William Lemke, Prairie Rebel
Today is the birthday of William Lemke, who was born to German parents in Minnesota in 1878. As one of nine children, Lemke’s boyhood was spent in the Big Coulee area of Towner County. His aggressive father had already acquired 2,700 acres when he died of a stroke when he was outbid on a piece of land he wanted.
William lost an eye in a childhood accident and was described as shy but eager for knowledge. His big jaw, rough skin, and rumpled clothing gave him a tough exterior. This, coupled with fierce determination, led historian Edward Blackorby to label him a “prairie rebel.”
Lemke went to UND, where he was seen as an ambitious student and skilled debater. Although he was only 5' 8" and 149 pounds, he also gained respect on the football field. He was a member of the Varsity Bachelor Club, whose members were to save each other from feminine wiles. It was in this group that he met many future leaders, including his good friend, Lynn Frazier.
Lemke watched farmers fall deeper and deeper into debt as banks, railroads and grain terminals grew fat with profits. Historian Elwyn Robinson wrote that Lemke “became an intense, bitter, tenacious fighter for the plain people against the hated interests; he was a natural extremist... Versatile and emphatic in speech, the language of the threshing crews as well as that of the courtroom came naturally to him. He neither smoked nor drank,” Robinson continued. “When the occasion demanded, he could drive himself unsparingly with a terrible concentration. He was brilliant, a good organizer, ambitious and aggressive, eager for power, a natural promoter and dreamer, an ultra-nationalist... Until America became involved in the First World War, his friends called him ‘the Dutchman.’”
After graduating from UND in 1903, Lemke studied law at Georgetown and Yale, and then practiced in Fargo. He soon gained a reputation as a friend to farmers and was very drawn to the solidarity of the rebellious Nonpartisan League, which had roots in the Socialist Party. The League had 26,000 members in 1916, when Lemke became a salaried employee. He was very soon on the executive committee. Robinson wrote, “The League became a religion to Lemke.”
One factor that drove many North Dakotans to join the NPL was the state’s perceived “colonial” status – farmers saw themselves supplying the nation with food but getting nothing in return. As World War I entered the picture, many North Dakotans saw it as just another advancement of corporate interests at their expense and vigorously opposed joining the overseas conflict.
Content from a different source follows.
We ran ωB97X on CsPbBr₃ (R-3c) (+3% biaxial strain in the (0001) plane, other dimensions held) and found that its computed energy gap is 6.76 eV. When HfTiB4 (P6/mmm) (1 + 1 superlattice) is calculated with HSEsol+SOC, the computed energy gap is 0.00 eV. When Sc₂Si₃Ge (R-3m) (on the lattice of Sc2Al3Ge) is calculated with HISS, the computed energy gap is 0.00 eV. When BeZnS₂ (P-4m2) (-1.5% uniaxial strain along [001]) is calculated with DFT-HSE06, the computed energy gap is 4.16 eV. We ran r2SCAN+D3(BJ) on LuBrI₂ (P2₁/m) (-0.75% biaxial strain in the (010) plane) and found that its computed energy gap is 2.89 eV. When sphalerite ZnSe (+1.5% uniaxial strain along [111]) is calculated with GLLB-SC, the computed energy gap is 2.19 eV. In experiments on unstrained ZnSe (F-43m), the band gap is 2.71 eV (direct). We ran DFT-HSE06 on LuSc3S4F4 (I4mm) (+2.25% biaxial strain in the (110) plane, other dimensions held) and found that its computed energy gap is 1.75 eV. We ran BEEF-vdW on Al2Ru (Pmmm) and found that its computed energy gap is 0.00 eV. Measurements on Al2Ru (Fddd) find a band gap of 0.3 eV (polycrystal, 95% dense, Arrhenius fit of resistivity above 500 K). We ran vdW-DF-cx on In4AlPAs4 (Imm2) (remark: doubtful: the gap is so narrow that the bands may be crossed or inverted) and found that its computed energy gap is 0.12 eV. When InGa3N4 (P-43m) (+1% uniaxial strain along [110]) is calculated with CAM-B3LYP, the computed energy gap is 4.98 eV. As measured, In0.25Ga0.75N (alloy, wurtzite, P63mc) has a band gap of 2.71 eV (film, spectroscopic ellipsometry). When Ti₂IrSi₅ (C222) (on the lattice of Ti2IrAl5) is calculated with DFT-HSE06, the computed energy gap is 0.00 eV. We ran DD-RSH-CAM on Zn2SSe (P-4m2) (+0.8% biaxial strain in the (001) plane) and found that its computed energy gap is 3.41 eV. We ran DSH+SOC on Pb5S2Se3 (I4/mmm) (-1.5% biaxial strain in the (001) plane) (remark: doubtful: the gap is so narrow that the bands may be crossed or inverted) and found that its computed energy gap is 0.11 eV. We ran DFT-PBEsol on CdGa₂Se₄ (P-42m) (on the lattice of MgGa2Se4) and found that its computed energy gap is 1.05 eV. Experiment gives unstrained CdGa2Se4 (I-4) a band gap of 2.47 eV (powder, 295 K, diffuse reflectance). When CdMg6S7 (R3m) is calculated with HISS, the computed energy gap is 3.94 eV. We ran optB88-vdW on Sr4Se3Te (I4/mmm) (on the lattice of Ba4Se3Te) and found that its computed energy gap is 2.10 eV.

The NPL gained an important edge in state politics in 1916, including the election of Lemke’s old friend, Lynn Frazier, as governor. Frazier, a relative unknown, often turned to Lemke for counsel, and Lemke wielded tremendous political influence. The state made important strides toward protecting its own interests until the party ultimately failed in 1921.
Lemke went on to serve in U.S. Congress in 1932, where he continued to champion the causes of family farmers. During the Great Depression, he co-sponsored the Fraizer-Lemke Act, which would have helped North Dakota farmers refinance their mortgages to save their farms. Lemke had been instrumental in getting FDR elected, but Roosevelt now refused to support Lemke, and the bill sank. Disillusioned by Roosevelt’s “New Deal” – as many were – Lemke accepted the Union of Social Justice Party’s nomination for president – the only North Dakotan who’s ever run for the office. He lost but received almost 900,000 votes. In the same election, he was re-elected to Congress in which he served – except for one term – until his death in 1950.